Tutorial: Train an image classification model with an example Jupyter Notebook

In this tutorial, you train a machine learning model on remote compute resources. You'll use the training and deployment workflow for Azure Machine Learning in a Python Jupyter Notebook. You can then use the notebook as a template to train your own machine learning model with your own data. This tutorial is part one of a two-part tutorial series.

This tutorial trains a simple logistic regression by using the MNIST dataset and scikit-learn with Azure Machine Learning. MNIST is a popular dataset consisting of 70,000 grayscale images. Each image is a handwritten digit of 28 x 28 pixels, representing a number from zero to nine. The goal is to create a multi-class classifier to identify the digit a given image represents.

Learn how to take the following actions:

  • Set up your development environment.
  • Access and examine the data.
  • Train a simple logistic regression model on a remote cluster.
  • Review training results and register the best model.

You learn how to select a model and deploy it in part two of this tutorial.

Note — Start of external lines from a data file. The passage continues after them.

DFT results

| compound | space group | method | volume [Å3/atom] |
|---|---|---|---|
| CsCl-type CoAl | - | PBEsol | 11.2 |
| Bi4TeSe5 | Cm | r2SCAN+D3(BJ) | 30.1 |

Simulation summary

formula; space group; system; method; remark; highest phonon wavenumber at q = 0 (without LO–TO splitting) [cm^-1]; observed
TiCoAgAl; P4mm, #99; -3.6% equibiaxial strain in (001), other strain components zero; MACE-MPA-0 (machine-learned potential); without LO-TO splitting; 340; -
CsCl-type RbI; Pm-3m, #221; +2% equibiaxial strain in (001), other strain components zero; PET-MAD-S 1.6+D3(BJ) (machine-learned potential); without LO-TO splitting; 62; RbI (Fm-3m): highest zone-centre phonon = 76 cm⁻¹ (film, far-infrared transmission)
ZrGe2Si3N8; Pm; -; MACE-MPA-0 (machine-learned potential); without LO-TO splitting; 896; -
Ta2O5; Pbam, #55; -; DFT-PBEsol; without LO-TO splitting; 1011; -
NaAg2SbTe4; I-42m, #121; -; PET-OMAD-S (machine-learned potential); without LO-TO splitting; 179; -
B1 NaCl; -; -; r2SCAN+D3(BJ)-ATM; without LO-TO splitting; 183; NaCl (Fm-3m): highest zone-centre phonon = 164 cm⁻¹ (film, far-infrared transmission)
antifluorite Li2Se; -; -; PET-OMat-S+D3(BJ) (machine-learned potential); without LO-TO splitting; 373; -
BiSbSe3; -; atomically thin sheet, under an in-plane biaxial strain of +1%; MACE-MPA-0 (machine-learned potential); without LO-TO splitting; 212; -
ZnAlPS; R3m; -; DFT-PBEsol; without LO-TO splitting; 453; -
SrRu2As2; I4/mmm, #139; uniaxial strain ∥ [100]: -3%, transverse dimensions constant; SevenNet-0 (machine-learned potential); without LO-TO splitting; 225; -
Ge2Si; I-4m2; -; DFT-PBEsol; without LO-TO splitting; 401; -
NaCl-type CdS; -; -; DFT-PBEsol; without LO-TO splitting; 143; CdS (F-43m): highest zone-centre phonon = 246 cm⁻¹ (film, 4.1 nm, 100 K, in situ resonant Raman)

If you don't have an Azure subscription, create a free account before you begin. Try the free or paid version of Azure Machine Learning today.


Code in this article was tested with Azure Machine Learning SDK version 1.13.0.


Run a notebook from your workspace

Azure Machine Learning includes a cloud notebook server in your workspace for an install-free and pre-configured experience. Use your own environment if you prefer to have control over your environment, packages, and dependencies.

Follow along with this video or use the detailed steps to clone and run the tutorial notebook from your workspace.


The video helps you understand the process, but shows opening a different file. For this tutorial, once you've cloned the tutorials folder, open the img-classification-part1-training.ipynb file from your tutorials/image-classification-mnist-data folder.

Clone a notebook folder

You complete the following experiment setup and run steps in Azure Machine Learning studio. This consolidated interface includes machine learning tools to perform data science scenarios for data science practitioners of all skill levels.

  1. Sign in to Azure Machine Learning studio.

  2. Select your subscription and the workspace you created.

  3. On the left, select Notebooks.

  4. At the top, select the Samples tab.

  5. Open the Python folder.

  6. Open the folder with a version number on it. This number represents the current release for the Python SDK.

  7. Select the ... button at the right of the tutorials folder, and then select Clone.

    Screenshot that shows the Clone tutorials folder.

  8. A list of folders shows each user who accesses the workspace. Select your folder to clone the tutorials folder there.

Open the cloned notebook

  1. Open the tutorials folder that was cloned into your User files section.


    You can view notebooks in the samples folder but you can't run a notebook from there. To run a notebook, make sure you open the cloned version of the notebook in the User Files section.

  2. Select the img-classification-part1-training.ipynb file in your tutorials/image-classification-mnist-data folder.

    Screenshot that shows the Open tutorials folder.

  3. On the top bar, select your compute instance to use to run the notebook.

The tutorial and accompanying utils.py file is also available on GitHub if you wish to use it on your own local environment. If you aren't using the compute instance, run pip install azureml-sdk[notebooks] azureml-opendatasets matplotlib to install dependencies for this tutorial.


The rest of this article contains the same content as you see in the notebook.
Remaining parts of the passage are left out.